## EXERCISE DESCRIPTION
According to the comment thread about the ath9k IRQ error, what temporary workaround is listed for productive routers?

## GIVEN TEXT
------------------------------------------------
I built r43823 yesterday, and was hit after a couple of hours. Not surprising, since nothing specific has been done to fix this, but it was time to do a rebuild anyway.

comment:25 Changed 3 years ago by cmtsij

Please help to check compact driver version on the device, and report the issue is exist or not.
example:

[   12.020000] Loading modules backported from Linux version master-2014-10-08-0-g0275925
[   12.030000] Backport generated by backports.git backports-20140905-1-gde42785

comment:26 Changed 3 years ago by bittorf@…

can please somebody post which interface combinations are used? we can see it at least with adhoc and adhoc+ap - anybody can see it with ap-only?

comment:27 Changed 3 years ago by mroek

Mine is running AP only, serving two SSIDs on each band.

comment:28 Changed 3 years ago by bluse

Hi all,

From todays troubleshooting on several devices (UBNT bullet, Nanostation, TPLink 4300, 4900) and the help of nbd, I provide the following status update of this issue:

OBSERVATIONs with CHAOS CALMER (Bleeding Edge, r43853):

-the IRQ error can be triggered on all my platforms with different IRQ numbers (40,17,18) in the log
-a 'cat /proc/interrupts' show which IRQ ath9k uses
-the actual WiFi mode does not matter to trigger the problem (adhoc, ap, sta)
-after the error happens, latency increases up to 200-300ms and throughput decreases to ~250kByte/s
-it seems that while ath9k does a hw reset, the kernel handler ignors IRQs but the hw fires an IRQ
-this leads probably to a temporary IRQ storm and the kernel solves this by disabling this IRQ

STEPs to REPRODUCE the ERROR:
1) -generate high traffic load on your ath9k wireless interface (iperf, ect.)
2) -enforce several ath9k hw resets by issuing:

while :;do echo 4 >/sys/kernel/debug/ieee80211/phy0/ath9k/diag;I=100;while let I-=1; do :;done;done

3) -check "dmesg" for the error to appear

ATH9K SOURCE Code where the race condition is most likely to happen:
../compat-wireless../driver/net/wireless/ath/ath9k/main.c
../compat-wireless../driver/net/wireless/ath/ath9k/mac.c

PATCH HISTORY of this two files (with some IRQ fixes already in place)
http://git.kernel.org/cgit/linux/kernel/git/jberg/mac80211-next.git/log/drivers/net/wireless/ath/ath9k/main.c
http://git.kernel.org/cgit/linux/kernel/git/jberg/mac80211-next.git/log/drivers/net/wireless/ath/ath9k/mac.c

TEMPORARY WORKAROUND for productive routers:
-daily reboot at night via crond


Still no fix yet, but work in progress.

Greetings Thomas

Last edited 3 years ago by bluse (previous) (diff)

comment:29 Changed 3 years ago by bluse

UPDATE: potential WORKAROUND

By reverting the ath9k patch "ath9k: do not access hardware on IRQs during reset" I can not trigger the IRQ bug anymore on my plaforms while doing hw resets via the diag debugfs.
------------------------------------------------
## INFORMATION

Relaxed point defects in Ge2MgLi4TeSe6 (Cc)

Each is one defect in a periodic cell, named by the atoms that it adds and removes. Nearby atoms may have rearranged, and its site needn't be the most stable one. Unless it was free, the lattice is the bulk crystal's, which may come from another functional.

Li in place of one Te atom (Ge8Li17Mg4Se24Te3, charge +2, atomic moments summing to 0.7 μB), relaxed in r2SCAN:
56
Lattice="-9.0818 3.5973 -0.0232 0.6221 0 -10.7072 -9.0818 -10.7918 -0.0232" pbc="T T T"
Se -5.272 -6.157 -10.371
Ge -13.129 -4.437 -10.256
Se -5.182 1.095 -10.159
Ge -4.571 -1.153 -10.113
Se -10.173 -8.299 -9.752
Se -10.385 -1.187 -9.783
Li -9.736 -5.819 -9.414
Li -9.837 1.301 -9.264
Te -6.599 -2.457 -9.02
Se -11.878 -4.887 -8.404
Se -2.952 -1.358 -8.374
Li -6.031 -5.153 -8.146
Mg -11.246 -9.751 -7.904
Mg -11.209 -2.466 -7.685
Li -5.473 0.474 -7.612
Se -8.051 1.297 -7.374
Se -8.246 -5.989 -7.349
Li -15.633 -7.483 -7.049
Se -13.18 -8.383 -6.652
Se -4.125 -4.816 -6.601
Li -7.62 -1.099 -6.632
Se -9.324 -9.853 -6.11
Li -12.612 -5.925 -6.121
Li -3.627 -2.349 -6.124
Li -7.685 -7.959 -5.973
Se -9.445 -2.556 -5.828
Ge -8.859 -4.801 -5.453
Ge -8.88 2.305 -5.421
Se -5.5 -0.947 -5.213
Se -14.505 -4.648 -5.077
Ge -4.847 -5.997 -4.69
Ge -4.796 1.225 -4.599
Se -10.698 -5.941 -4.5
Se -10.742 1.199 -4.536
Li -10.226 -8.457 -4.061
Li -10.201 -1.2 -3.791
Te -6.899 -4.695 -3.689
Te -6.914 2.547 -3.66
Li -6.439 -1.914 -3.033
Li -15.402 -5.589 -2.909
Se -12.373 -2.167 -2.941
Se -12.111 -9.465 -2.664
Mg -11.511 -4.534 -2.517
Mg -2.487 -1.205 -2.354
Se -8.514 -8.296 -2.184
Se -8.508 -0.968 -1.935
Li -7.805 -6.068 -1.392
Se -13.471 -5.906 -1.274
Se -4.583 -2.349 -1.336
Li -7.623 1.256 -1.2
Ge -10.084 -9.47 -0.956
Se -9.658 -4.47 -0.713
Li -13.007 -1.123 -0.691
Se -9.696 2.629 -0.634
Li -12.956 -8.362 -0.456
Ge -9.147 -2.238 -0.11

Li in place of one Ge atom (Ge7Li17Mg4Se24Te4, charge -3), relaxed in r2SCAN:
56
Lattice="-9.0818 3.5973 -0.0232 0.6221 0 -10.7072 -9.0818 -10.7918 -0.0232" pbc="T T T"
Se -5.271 -6.158 -10.368
Se -5.19 1.081 -10.318
Ge -13.643 -4.734 -10.033
Ge -4.546 -1.153 -9.99
Se -10.367 -8.408 -9.8
Se -10.291 -1.25 -9.71
Li -9.84 -5.88 -9.272
Li -9.862 1.214 -9.23
Te -6.548 -2.557 -9.007
Te -15.705 -6.007 -8.936
Se -11.987 -4.971 -8.356
Se -2.864 -1.29 -8.322
Li -6.027 2.096 -8.162
Li -5.972 -5.363 -8.053
Mg -11.227 -9.733 -7.727
Mg -11.303 -2.536 -7.666
Se -8.323 -5.979 -7.257
Se -8.186 1.176 -7.266
Se -4.021 -4.698 -6.818
Se -13.183 -8.492 -6.579
Li -7.457 -1.183 -6.602
Li -7.401 -8.195 -6.445
Li -3.537 -2.445 -6.119
Li -12.663 -5.98 -6.045
Se -9.388 -9.791 -5.9
Se -9.43 -2.568 -5.858
Ge -8.853 2.355 -5.37
Ge -8.807 -4.79 -5.266
Se -14.542 -4.881 -5.123
Se -5.451 -1.125 -5.009
Li -13.734 -2.558 -4.908
Ge -4.867 1.097 -4.659
Se -10.689 1.237 -4.401
Se -10.737 -5.884 -4.346
Li -10.227 -8.344 -3.874
Li -10.279 -1.306 -3.766
Te -6.792 -4.807 -3.722
Te -6.902 2.392 -3.592
Li -15.375 -5.597 -3.012
Li -6.384 -2.244 -2.874
Se -3.247 1.339 -2.922
Se -12.395 -2.048 -2.83
Mg -11.738 -4.384 -2.438
Mg -2.516 -1.057 -2.328
Se -8.494 -8.388 -1.978
Se -8.44 -1.149 -1.951
Li -7.755 -5.992 -1.432
Se -13.564 -5.932 -1.24
Se -4.438 -2.362 -1.174
Li -7.738 1.085 -1.214
Li -12.994 -8.384 -0.708
Se -9.752 -4.574 -0.632
Li -12.92 -1.296 -0.594
Se -9.69 2.604 -0.567
Ge -9.125 -9.529 -0.063
Ge -9.142 -2.362 -0.094

Li in place of one Ge atom (Ge7Li17Mg4Se24Te4, charge -2, atomic moments summing to 0.6 μB), relaxed in r2SCAN:
56
Lattice="-9.0818 3.5973 -0.0232 0.6221 0 -10.7072 -9.0818 -10.7918 -0.0232" pbc="T T T"
Se -5.272 -6.152 -10.334
Se -5.241 1.054 -10.338
Ge -13.662 -4.729 -10.032
Ge -4.54 -1.155 -9.994
Se -10.394 -8.416 -9.816
Se -10.201 -1.274 -9.74
Li -9.95 -5.897 -9.31
Li -9.893 1.22 -9.211
Te -15.702 -6.082 -8.998
Te -6.502 -2.588 -8.996
Se -12.058 -4.974 -8.294
Se -2.868 -1.22 -8.323
Li -6.035 2.022 -8.158
Li -5.931 -5.394 -7.983
Mg -11.296 -9.655 -7.712
Mg -11.184 -2.551 -7.704
Se -8.368 -5.971 -7.368
Se -8.22 1.182 -7.258
Se -3.889 -4.654 -6.916
Li -7.548 -8.238 -6.648
Li -7.466 -1.178 -6.636
Se -13.246 -8.378 -6.528
Li -3.483 -2.405 -6.13
Li -12.884 -5.765 -5.951
Se -9.455 -9.782 -5.884
Se -9.381 -2.626 -5.802
Ge -8.885 2.366 -5.371
Ge -8.87 -4.9 -5.341
Se -5.447 -1.099 -5.062
Se -14.858 -4.403 -5.014
Li -13.336 -2.416 -4.967
Ge -4.894 1.119 -4.643
Se -10.835 -5.873 -4.362
Se -10.679 1.221 -4.366
Li -10.269 -8.335 -3.856
Te -6.794 -5.135 -3.813
Li -10.229 -1.304 -3.718
Te -6.904 2.47 -3.61
Li -15.364 -5.56 -2.92
Li -6.235 -2.342 -2.931
Se -3.281 1.341 -2.906
Se -12.348 -2.054 -2.768
Mg -11.623 -4.369 -2.337
Mg -2.518 -1.047 -2.319
Se -8.514 -8.43 -1.969
Se -8.317 -1.278 -2.005
Li -7.739 -6.096 -1.363
Li -7.76 1.041 -1.286
Se -13.502 -5.909 -1.223
Se -4.397 -2.393 -1.154
Li -13.047 -8.398 -0.695
Se -9.675 -4.615 -0.607
Se -9.708 2.569 -0.557
Li -12.901 -1.288 -0.533
Ge -9.174 -9.568 -0.066
Ge -9.046 -2.395 -0.099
------------------------------------------------
## WRITTEN ANSWER
A daily reboot at night via crond.